What the task requires: Scan the lines below; pull out those with "tetragonal".

Information supplied:
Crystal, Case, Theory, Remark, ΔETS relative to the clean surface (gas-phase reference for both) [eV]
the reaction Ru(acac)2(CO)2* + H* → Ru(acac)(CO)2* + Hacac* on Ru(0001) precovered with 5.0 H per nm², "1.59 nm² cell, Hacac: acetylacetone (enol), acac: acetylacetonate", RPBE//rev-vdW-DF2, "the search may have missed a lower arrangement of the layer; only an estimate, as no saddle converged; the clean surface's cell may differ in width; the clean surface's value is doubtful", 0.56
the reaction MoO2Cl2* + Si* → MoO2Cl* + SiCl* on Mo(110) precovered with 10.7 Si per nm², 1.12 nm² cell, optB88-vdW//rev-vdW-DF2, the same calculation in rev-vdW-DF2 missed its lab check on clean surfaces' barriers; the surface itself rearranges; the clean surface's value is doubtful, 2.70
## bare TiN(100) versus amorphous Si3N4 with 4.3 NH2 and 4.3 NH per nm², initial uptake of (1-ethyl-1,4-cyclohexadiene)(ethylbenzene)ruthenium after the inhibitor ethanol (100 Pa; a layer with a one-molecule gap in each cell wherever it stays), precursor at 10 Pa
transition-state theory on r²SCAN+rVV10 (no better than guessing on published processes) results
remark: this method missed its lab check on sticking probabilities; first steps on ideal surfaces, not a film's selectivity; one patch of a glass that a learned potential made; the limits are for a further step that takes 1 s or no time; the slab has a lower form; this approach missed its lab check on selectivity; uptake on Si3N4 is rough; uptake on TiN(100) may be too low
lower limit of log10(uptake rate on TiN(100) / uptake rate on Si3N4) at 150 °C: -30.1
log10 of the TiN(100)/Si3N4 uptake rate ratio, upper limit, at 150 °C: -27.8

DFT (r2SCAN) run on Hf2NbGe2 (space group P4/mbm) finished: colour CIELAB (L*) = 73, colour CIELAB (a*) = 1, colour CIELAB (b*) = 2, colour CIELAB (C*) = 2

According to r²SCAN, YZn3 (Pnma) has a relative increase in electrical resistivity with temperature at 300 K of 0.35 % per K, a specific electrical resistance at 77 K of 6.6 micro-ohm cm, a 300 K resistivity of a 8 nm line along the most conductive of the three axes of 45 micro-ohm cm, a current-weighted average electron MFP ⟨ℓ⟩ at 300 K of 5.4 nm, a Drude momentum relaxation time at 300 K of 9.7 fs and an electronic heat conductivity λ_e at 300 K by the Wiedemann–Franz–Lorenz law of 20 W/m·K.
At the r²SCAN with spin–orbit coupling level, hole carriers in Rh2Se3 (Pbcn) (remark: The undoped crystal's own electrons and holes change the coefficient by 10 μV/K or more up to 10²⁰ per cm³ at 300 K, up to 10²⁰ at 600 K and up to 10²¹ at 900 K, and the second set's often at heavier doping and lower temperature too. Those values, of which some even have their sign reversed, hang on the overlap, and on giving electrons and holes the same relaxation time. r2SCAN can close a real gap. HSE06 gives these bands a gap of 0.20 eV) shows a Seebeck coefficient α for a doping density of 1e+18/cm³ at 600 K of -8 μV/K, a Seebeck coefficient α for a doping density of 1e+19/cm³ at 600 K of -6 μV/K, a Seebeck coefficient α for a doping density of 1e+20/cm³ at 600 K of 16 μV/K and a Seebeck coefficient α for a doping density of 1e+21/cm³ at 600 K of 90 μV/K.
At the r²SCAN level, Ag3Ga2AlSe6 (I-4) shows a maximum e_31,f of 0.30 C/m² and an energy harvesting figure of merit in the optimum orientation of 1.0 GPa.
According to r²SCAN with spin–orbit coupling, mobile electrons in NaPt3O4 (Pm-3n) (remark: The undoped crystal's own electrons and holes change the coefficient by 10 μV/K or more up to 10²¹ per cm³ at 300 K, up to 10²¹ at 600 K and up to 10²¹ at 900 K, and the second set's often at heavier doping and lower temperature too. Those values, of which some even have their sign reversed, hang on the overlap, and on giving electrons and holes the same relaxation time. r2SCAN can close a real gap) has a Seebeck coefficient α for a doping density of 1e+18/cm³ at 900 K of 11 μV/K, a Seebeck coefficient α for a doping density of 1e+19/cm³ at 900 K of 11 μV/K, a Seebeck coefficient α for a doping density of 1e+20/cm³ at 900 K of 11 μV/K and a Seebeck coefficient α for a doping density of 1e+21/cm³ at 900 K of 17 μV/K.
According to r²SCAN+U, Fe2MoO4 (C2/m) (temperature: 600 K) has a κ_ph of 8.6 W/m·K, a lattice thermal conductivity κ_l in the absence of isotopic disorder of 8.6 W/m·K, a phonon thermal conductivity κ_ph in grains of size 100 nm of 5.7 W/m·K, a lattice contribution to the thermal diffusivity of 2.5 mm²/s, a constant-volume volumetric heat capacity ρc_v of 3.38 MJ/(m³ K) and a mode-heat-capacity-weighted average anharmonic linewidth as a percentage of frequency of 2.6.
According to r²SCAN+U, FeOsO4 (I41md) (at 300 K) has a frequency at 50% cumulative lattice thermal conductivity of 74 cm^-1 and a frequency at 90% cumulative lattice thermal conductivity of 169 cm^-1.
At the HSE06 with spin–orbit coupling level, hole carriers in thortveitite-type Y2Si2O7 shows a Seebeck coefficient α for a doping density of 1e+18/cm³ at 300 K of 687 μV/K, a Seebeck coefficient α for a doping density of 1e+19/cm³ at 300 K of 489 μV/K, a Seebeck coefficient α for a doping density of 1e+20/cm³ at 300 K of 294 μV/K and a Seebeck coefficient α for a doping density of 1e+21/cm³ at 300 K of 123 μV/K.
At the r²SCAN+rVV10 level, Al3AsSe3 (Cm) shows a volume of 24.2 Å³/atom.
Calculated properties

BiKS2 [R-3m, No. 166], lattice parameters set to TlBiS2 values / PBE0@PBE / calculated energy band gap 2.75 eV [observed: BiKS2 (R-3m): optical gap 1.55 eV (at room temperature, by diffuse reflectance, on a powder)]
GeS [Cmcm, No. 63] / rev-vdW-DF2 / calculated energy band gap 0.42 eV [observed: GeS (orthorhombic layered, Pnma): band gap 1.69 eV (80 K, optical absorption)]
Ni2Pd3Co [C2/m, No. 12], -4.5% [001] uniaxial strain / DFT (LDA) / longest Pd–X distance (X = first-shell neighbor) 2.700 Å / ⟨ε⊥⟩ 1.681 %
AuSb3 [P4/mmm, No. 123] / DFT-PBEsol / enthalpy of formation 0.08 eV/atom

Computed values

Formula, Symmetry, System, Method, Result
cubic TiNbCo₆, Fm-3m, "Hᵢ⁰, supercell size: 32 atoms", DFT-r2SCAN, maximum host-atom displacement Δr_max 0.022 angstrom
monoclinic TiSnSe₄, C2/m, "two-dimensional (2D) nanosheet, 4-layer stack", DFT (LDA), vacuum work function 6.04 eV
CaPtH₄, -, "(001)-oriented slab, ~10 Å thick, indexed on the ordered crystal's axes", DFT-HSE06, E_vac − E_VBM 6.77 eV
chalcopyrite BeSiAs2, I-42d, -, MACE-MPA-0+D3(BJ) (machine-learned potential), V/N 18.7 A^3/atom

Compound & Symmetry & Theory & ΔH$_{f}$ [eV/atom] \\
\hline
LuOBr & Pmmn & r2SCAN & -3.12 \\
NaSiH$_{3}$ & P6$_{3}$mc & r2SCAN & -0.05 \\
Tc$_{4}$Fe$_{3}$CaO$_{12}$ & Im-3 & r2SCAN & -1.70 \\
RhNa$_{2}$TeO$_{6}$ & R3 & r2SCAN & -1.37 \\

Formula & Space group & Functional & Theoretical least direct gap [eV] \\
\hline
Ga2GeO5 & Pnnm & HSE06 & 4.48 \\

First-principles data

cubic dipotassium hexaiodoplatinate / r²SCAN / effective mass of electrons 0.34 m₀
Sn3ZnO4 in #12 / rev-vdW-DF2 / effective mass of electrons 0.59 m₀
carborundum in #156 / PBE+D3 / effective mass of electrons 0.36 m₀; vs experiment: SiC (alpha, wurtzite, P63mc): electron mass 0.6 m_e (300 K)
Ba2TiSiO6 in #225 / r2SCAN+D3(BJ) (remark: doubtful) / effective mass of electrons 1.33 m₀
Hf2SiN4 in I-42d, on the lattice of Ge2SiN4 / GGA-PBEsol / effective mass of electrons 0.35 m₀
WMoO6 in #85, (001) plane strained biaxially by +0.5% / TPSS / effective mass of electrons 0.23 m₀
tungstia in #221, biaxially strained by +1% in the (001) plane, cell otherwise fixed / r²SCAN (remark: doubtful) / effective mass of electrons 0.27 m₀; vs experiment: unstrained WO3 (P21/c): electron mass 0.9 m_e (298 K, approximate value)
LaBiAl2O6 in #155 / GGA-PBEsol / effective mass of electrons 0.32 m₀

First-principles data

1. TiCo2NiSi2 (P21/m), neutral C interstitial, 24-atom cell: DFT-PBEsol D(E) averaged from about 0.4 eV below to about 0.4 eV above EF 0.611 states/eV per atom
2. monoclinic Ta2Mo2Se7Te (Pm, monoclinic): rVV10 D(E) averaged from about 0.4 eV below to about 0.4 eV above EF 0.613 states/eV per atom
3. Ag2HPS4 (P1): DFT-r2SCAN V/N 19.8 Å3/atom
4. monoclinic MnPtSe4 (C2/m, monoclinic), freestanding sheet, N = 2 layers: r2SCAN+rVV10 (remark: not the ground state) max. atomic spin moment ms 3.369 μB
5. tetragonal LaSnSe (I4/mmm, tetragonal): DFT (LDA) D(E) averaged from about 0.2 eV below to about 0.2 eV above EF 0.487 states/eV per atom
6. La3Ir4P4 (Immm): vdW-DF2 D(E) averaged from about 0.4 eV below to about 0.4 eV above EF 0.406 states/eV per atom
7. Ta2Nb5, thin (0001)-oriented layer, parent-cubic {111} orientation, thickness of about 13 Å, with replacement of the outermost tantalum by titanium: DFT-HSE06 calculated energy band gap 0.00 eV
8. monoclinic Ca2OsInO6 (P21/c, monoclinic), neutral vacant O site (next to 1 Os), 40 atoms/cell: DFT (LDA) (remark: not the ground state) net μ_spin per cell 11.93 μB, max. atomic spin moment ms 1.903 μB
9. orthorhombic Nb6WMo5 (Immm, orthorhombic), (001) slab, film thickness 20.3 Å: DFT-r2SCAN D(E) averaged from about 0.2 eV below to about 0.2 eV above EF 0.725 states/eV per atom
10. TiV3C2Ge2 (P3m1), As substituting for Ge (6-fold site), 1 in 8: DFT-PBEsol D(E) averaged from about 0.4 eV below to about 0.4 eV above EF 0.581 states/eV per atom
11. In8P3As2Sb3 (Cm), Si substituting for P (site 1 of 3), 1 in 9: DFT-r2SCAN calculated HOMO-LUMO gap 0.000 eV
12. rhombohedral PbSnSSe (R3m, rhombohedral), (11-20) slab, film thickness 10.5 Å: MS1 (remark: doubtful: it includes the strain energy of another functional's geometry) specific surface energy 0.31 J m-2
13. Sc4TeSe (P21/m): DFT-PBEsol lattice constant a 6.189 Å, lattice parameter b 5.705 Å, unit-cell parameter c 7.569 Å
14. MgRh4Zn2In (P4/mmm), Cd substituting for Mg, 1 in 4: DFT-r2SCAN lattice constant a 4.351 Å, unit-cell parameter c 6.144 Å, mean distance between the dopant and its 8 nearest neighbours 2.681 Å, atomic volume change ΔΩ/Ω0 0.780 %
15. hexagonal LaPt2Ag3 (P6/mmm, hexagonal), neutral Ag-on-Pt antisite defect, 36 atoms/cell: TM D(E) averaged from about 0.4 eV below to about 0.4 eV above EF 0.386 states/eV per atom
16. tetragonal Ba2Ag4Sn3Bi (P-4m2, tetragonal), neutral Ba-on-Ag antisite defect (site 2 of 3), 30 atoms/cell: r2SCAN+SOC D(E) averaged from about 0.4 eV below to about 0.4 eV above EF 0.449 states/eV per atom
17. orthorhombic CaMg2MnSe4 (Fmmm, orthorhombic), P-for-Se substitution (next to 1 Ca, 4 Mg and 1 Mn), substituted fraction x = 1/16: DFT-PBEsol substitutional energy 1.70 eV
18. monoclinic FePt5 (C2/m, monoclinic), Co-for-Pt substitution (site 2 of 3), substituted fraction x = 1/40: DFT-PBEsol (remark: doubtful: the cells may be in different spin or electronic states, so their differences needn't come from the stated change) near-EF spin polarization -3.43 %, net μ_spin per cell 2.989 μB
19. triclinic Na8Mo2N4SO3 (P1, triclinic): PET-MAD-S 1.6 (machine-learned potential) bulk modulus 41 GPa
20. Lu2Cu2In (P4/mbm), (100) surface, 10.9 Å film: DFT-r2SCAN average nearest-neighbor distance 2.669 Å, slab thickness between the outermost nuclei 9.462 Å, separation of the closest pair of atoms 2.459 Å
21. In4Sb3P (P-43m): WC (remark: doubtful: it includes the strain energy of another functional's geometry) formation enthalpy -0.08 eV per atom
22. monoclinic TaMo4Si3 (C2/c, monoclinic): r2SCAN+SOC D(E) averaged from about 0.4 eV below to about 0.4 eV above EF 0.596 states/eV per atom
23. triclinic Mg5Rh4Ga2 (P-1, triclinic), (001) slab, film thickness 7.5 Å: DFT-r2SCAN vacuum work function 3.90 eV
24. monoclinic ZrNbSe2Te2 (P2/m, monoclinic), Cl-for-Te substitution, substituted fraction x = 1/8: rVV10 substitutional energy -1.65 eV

Response to the task:
5. tetragonal LaSnSe (I4/mmm, tetragonal): DFT (LDA) D(E) averaged from about 0.2 eV below to about 0.2 eV above EF 0.487 states/eV per atom
16. tetragonal Ba2Ag4Sn3Bi (P-4m2, tetragonal), neutral Ba-on-Ag antisite defect (site 2 of 3), 30 atoms/cell: r2SCAN+SOC D(E) averaged from about 0.4 eV below to about 0.4 eV above EF 0.449 states/eV per atom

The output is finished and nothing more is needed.